Cross-validation
Test statistics can describe the quality or accuracy of regression models if the assumptions of the models are met. However, the assessment would still be based on a model that is perfectly fitted to a given sample. To assess the prediction performance of a model in a more independent manner, the accuracy must be computed based on an independent (sub)-sample.
The straight-forward way for a test on an independent sample is of course the one which actually fits the model on sample A and tests it on a completely different sample B. However, in real-world applications, the required sample size is not sufficient in many cases. Therefore, cross-validation - althgough not entierly independent - is a good alternative to get an idea of the model performance for data values which have not been part of the fitted model.
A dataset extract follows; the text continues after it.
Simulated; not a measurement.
{"formula": "K3V2MoO8", "space_group": "P-3m1", "property": "magnetic ground state among collinear orders", "method": {"name": "r²SCAN+U (U = 1 eV on V and 2.7 eV on Mo)", "program": "dft", "known_error": "On oxides and halides with a U in our tests, it told rightly whether a magnet has a net moment or is an antiferromagnet in 158 of 184, missed measured ordered moments by 0.3 μB on average, and gave an order to 10 of 11 that really have none. Its competing phases and elements may have used any of our builds. Put on one zero, their energies agreed within 0.13 meV per atom in nine of ten, but about one magnetic run in fifty ended in another state."}, "notes": ["The moments are spins alone, and a site's is that within a sphere whose radius is about 0.4 of its atom's shortest bond. That holds only a third to three quarters of a 4d or 5d ion's spin.", "The gap in r²SCAN+U may be too narrow, but a U on Mo or W can also open a gap in a crystal that is really a metal."], "caution": "Some of these results are doubtful; see the notes after them.", "structure": {"cell": {"a": 5.742, "c": 7.408}, "sites": [["K", "1a", 0, 0, 0], ["K", "2d", "1/3", "2/3", 0.3198], ["V", "2d", "1/3", "2/3", 0.752], ["Mo", "1b", 0, 0, 0.5], ["O", "2d", "1/3", "2/3", 0.9744], ["O", "6i", 0.1701, 0.8299, 0.669]], "relaxed_in": "r²SCAN+U (U = 1 eV on V and 2.7 eV on Mo)", "starting_structure": "a calculated one from the Alexandria database"}, "values": {"magnetic_order": "antiferromagnetic", "kind_of_order_is_decided_in_this_method": true, "net_moment_μB_per_formula_unit": 0.0, "site_moments_μB": {"Mo": [1.66, -1.66]}, "list_of_orders": [{"order": "the ground state's order (spins opposed in 2/3 of the Mo–Mo pairs at 5.74 Å and all at 7.41 Å)", "energy_meV_per_magnetic_atom": -15.3}, {"order": "spins opposed in 2/3 of the Mo–Mo pairs at 5.74 Å and none at 7.41 Å", "energy_meV_per_magnetic_atom": -15.1}, {"order": "spins opposed in none of the Mo–Mo pairs at 5.74 Å and all at 7.41 Å", "energy_meV_per_magnetic_atom": -0.2}, {"order": "parallel spins", "energy_meV_per_magnetic_atom": 0}]}, "ground_state": {"method": "r²SCAN+U", "program": "dft", "energy_above_hull_meV_per_atom": 0}, "notes_on_the_results": {"notes": ["By their coarse meshes of k-points, the list's energies can be several meV off.", "Spins are opposed in 2/3 of the Mo–Mo pairs at 5.74 Å and in all at 7.41 Å. The spins form alternating (011) layers, 4.1 Å apart.", "This is the lowest state found from five collinear starts. The list's distances and energies, per Mo, are from rougher runs with fewer k-points, on the structure relaxed from parallel spins. With the two compared states relaxed and with the full k-points, this state lies 15.9 meV per Mo below parallel spins. The list leaves out the state without moments, which lies at +2075.", "By our own fit to the orders' energies, the Mo–Mo pairs at 5.74 Å favour opposed spins, yet this order has 1/3 of them parallel. So a non-collinear order, which this search leaves out, is likely to be lower."]}}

In principal, there are two strategies for cross-validation:
-
Leave-one-out cross-validation: in this case, one value pair or data point of the sample data set is left out during model fitting and the model accuracy is estimated based on the quality of the prediction for the left-out value. In order to obtain a sufficiently large sample size, this procedure is iterated over all value pairs of the data set (i.e. each data point is left out once).
-
Leave-many-out cross-validation: in this case, more than one value pair or data point of the sample data set is left out during model fitting and the model accuracy is estimated based on the quality of the prediction for the left-out samples. This strategy is suitable for larger data sets, in which e.g. 80% of the data can be used as training data for fitting and 20% can be used as independent data for validation. The procedure can of course be repeated by creating models for different random training data sets and testing them using the respective left-out samples. Please note that independency is compromised to a small degree in the latter case. On the other hand, one can get a better impression of the model performance, especially if the different validation data sets are not averaged but used independently for geting an idea of the variation of the performance.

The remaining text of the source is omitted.